Task prompt >>
List the titles of all the books named in the text on photobooks of 2017, in the order in which they appear.

Text provided >>
Photobooks of 2017: Eva-Maria Kunz

Photobooks of 2017: Eva-Maria Kunz

How do I buy books? There are those that matter, those that are simply gorgeous, those that the world probably wouldn’t miss but I for sure would. There are books that I don’t need to mention because I know they will be on others’ lists, like Jim Mortram’s very necessary Small Town Inertia or Colin Pantall’s gorgeous All Quiet on the Home Front. To mention just two. Ok, so I mentioned them anyway 🙂

And then there are books that I haven’t gotten yet and I will regret not mentioning now.

If I could pick only one, it would be with no doubt Miki Hasegawa‘s Internal Notebook, it has it all: a very respectful treatment of the important subject matter of child abuse, something we need to talk about, it is well researched and shot, and the book design integrates perfectly all the different elements.

But since I can pick more, I’ll also mention two of the books that deal with another subject matter that has finally exploded in 2017, and with which we must deal, and of course is all but new: migration. Henk Wildschut’s Ville de Calais and Christoph Oeschger’s They’ve Made Us Ghosts, similar but different help see that sweeping the problem under the rug is definitely not the solution.

Information shown >>
Computed values

We ran PET-OMAD-S (machine-learned potential) on a neutral Te vacancy defect (VTe) (site 5 of 5) in Bi$_2$Sb$_2$STe$_5$ (space group #1) (30-atom cell, μ$_i$ = μ$_i$(pure element)) and found that its ΔE$_f$ is 1.2 eV. When a neutral Zn vacancy in B2 AuZn (space group Pm-3m) (32-atom cell) is calculated with GGA-PBE, the mean outward displacement of first-shell atoms from the defect site is -0.050 angstrom and the largest displacement of a host atom is 0.050 angstrom. When a neutral Ti vacancy in tetragonal SrTiO3 (space group I4/mcm) (30-atom cell, from the pure elements) is calculated with PET-OMat-S+D3(BJ) (machine-learned potential), the ΔE$_f$ is 14.9 eV. When BaAg$_2$HfO$_4$ (space group #12) is calculated with GGA-PBEsol, the average volume per atom is 17 Å^3/atom. When a two-dimensional crystal of Cr$_2$F$_3$Cl$_3$ (space group #146) (2L) is calculated with rev-vdW-DF2 (remark: doubtful), the electron affinity (EA) is 5.0 eV. We ran r²SCAN on TiNb$_3$C$_2$N$_2$(11$\bar{2}$0) (space group #187) (6.1 Å thick) and found that its DOS near E$_F$ (about ±0.2 eV) is 0.417 states/eV per atom. When the (110) surface of AlSb (space group F-43m) (11.0 Å film) is calculated with GGA-PBEsol (remark: doubtful: it includes the strain energy of another functional's geometry), the γ$_{surf}$ is 0.6 J/m2. We ran revPBE on a neutral As vacancy (site 2 of 5) in In2Ga3As5 (space group Cm) (30-atom cell, from the pure elements) (remark: doubtful: it includes the strain energy of another functional's geometry) and found that its ΔE$_f$ is 1.7 eV. When Pb2Sn2Te3Se (space group I4/mmm) is calculated with rev-vdW-DF2 (remark: doubtful: it includes the strain energy of another functional's geometry), the enthalpy of formation is -0.4 eV per atom. When CdHg$_5$Se$_3$S$_3$ (space group #6) is calculated with SevenNet-0+D3(BJ) (machine-learned potential), the average volume per atom is 28 Å^3/atom. We ran HSE06 on Pb incorporated on the In sublattice (PbIn) in InGa$_3$Se$_3$S (space group #156) (1-in-4 replacement) (remark: doubtful: the step to a band edge, which was taken from another method's bands, may not hold here) and found that its computed energy gap between occupied and unoccupied states is 0.000 eV. We ran PET-OMat-S+D3(BJ) (machine-learned potential) on Zr$_2$Pt$_2$GeSi(11$\bar{2}$0) (space group #160) (6.5 Å thick) and found that its γ$_{surf}$ is 2.3 J/m2. We ran SevenNet-0 (machine-learned potential) on HfZrO$_4$ (space group #88) and found that its average volume per atom is 12 Å^3/atom. When a neutral Sr-on-Ca antisite in SrCaTi2O6 (space group I-42m) (40-atom cell, from the pure elements) is calculated with GGA-PBE, the ΔE$_f$ is 0.0 eV. We ran GGA-PBEsol on zincblende BP(1 1 0) (space group #216) (8.0 Å thick) and found that its ionization potential is 5.7 eV. When Cu$_2$SeBr(11$\bar{2}$0) (space group #160) (3.9 Å thick) is calculated with PBE+D3, the electron work function is 5.6 eV. When TaNb$_3$O$_8$ (space group #65) is calculated with SevenNet-l3i5 (machine-learned potential), the enthalpy of formation is -2.5 eV per atom. We ran GGA-PBE on CaPt$_5$ (space group #191) and found that its DOS near E$_F$ (about ±0.4 eV) is 0.662 states/eV per atom. We ran GGA-PBE on ZnSiN$_2$ (space group #156) and found that its bulk modulus B is 167 GPa. We ran HSE06 on a (001) film of HfNi4As2 (about 8 Å thick (on the ordered crystal's own axes), with Pt for the outermost Ni) and found that its electron work function is 5.0 eV. We ran GGA-PBEsol on K$_2$PdF$_4$(0 0 1) (space group #139) (12.8 Å thick) (remark: doubtful) and found that its DOS near E$_F$ (about ±0.2 eV) is 0.232 states/eV per atom. We ran vdW-DF-C09 on Bi incorporated on the Pb sublattice (BiPb) (site 2 of 2) in Pb$_2$SnI$_6$ (space group #156) (1-in-8 replacement) (remark: doubtful: it includes the strain energy of another functional's geometry) and found that its substitution energy E$_{sub}$ is 1.9 eV. When γ-TiCu(1 0 0) (space group #129) (7.8 Å thick) is calculated with r²SCAN (remark: doubtful: it includes the strain energy of another functional's geometry), the γ$_{surf}$ is 2.3 J/m2. When rock-salt AlAs (space group Fm-3m) is calculated with LDA, the DOS near E$_F$ (about ±0.4 eV) is 0.360 states/eV per atom. We ran GGA-PBE on the (11-20) surface of Al2AsSb (space group R3m) (12.7 Å film) and found that its γ$_{surf}$ is 0.6 J/m2. When ZrTiNbN$_3$ (space group #44) is calculated with rev-vdW-DF2 (remark: doubtful: it includes the strain energy of another functional's geometry), the enthalpy of formation is -1.7 eV per atom. When AlIn$_3$Ga$_4$O$_{12}$ (space group #164) is calculated with GGA-PBE, the ρ$_{calc}$ is 6.062 g/cc, the average nearest-neighbour interatomic distance is 2.001 angstrom, the unit-cell parameter a is 3.307 angstrom, the lattice parameter c is 24.37 angstrom, the average nearest-neighbor distance around In (CN = 6) is 2.203 angstrom and the average nearest-neighbor distance around Al (CN = 6) is 2.096 angstrom. We ran PET-OMAD-S (machine-learned potential) on P incorporated on the As sublattice (PAs) in B$_2$AlAsSb$_2$ (space group #156) (1-in-4 replacement) and found that its substitution energy E$_{sub}$ is -0.6 eV. When an I dopant on a S site (site 1 of 4) in molybdenum rhenium sulfide Mo3ReS8 (space group No. 25) (1 in every 16 substituted) is calculated with r2SCAN+rVV10 (remark: doubtful: it includes the strain energy of another functional's geometry), the substitution energy E$_{sub}$ is 1.5 eV. We ran r²SCAN on Zr incorporated on the Hf sublattice (ZrHf) in Hf$_2$AuAl$_3$ (space group #166) (25% Zr-doped) and found that its DOS near E$_F$ (about ±0.4 eV) is 0.584 states/eV per atom. We ran LDA on zincblende AlN(1 1 0) (4.7 Å thick) and found that its ionization potential is 5.3 eV. Experimentally, AlN (P63mc) has an ionisation energy of 9.5 eV (air-exposed epitaxial film, unchanged after sputter and anneal, synchrotron ARUPS). When Cs$_2$SnGeBr$_4$Cl$_2$ (space group #47) is calculated with PET-OMat-S (machine-learned potential), the average volume per atom is 37 Å^3/atom.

Exercise answer >>
Small Town Inertia, All Quiet on the Home Front, Internal Notebook, Ville de Calais, and They’ve Made Us Ghosts.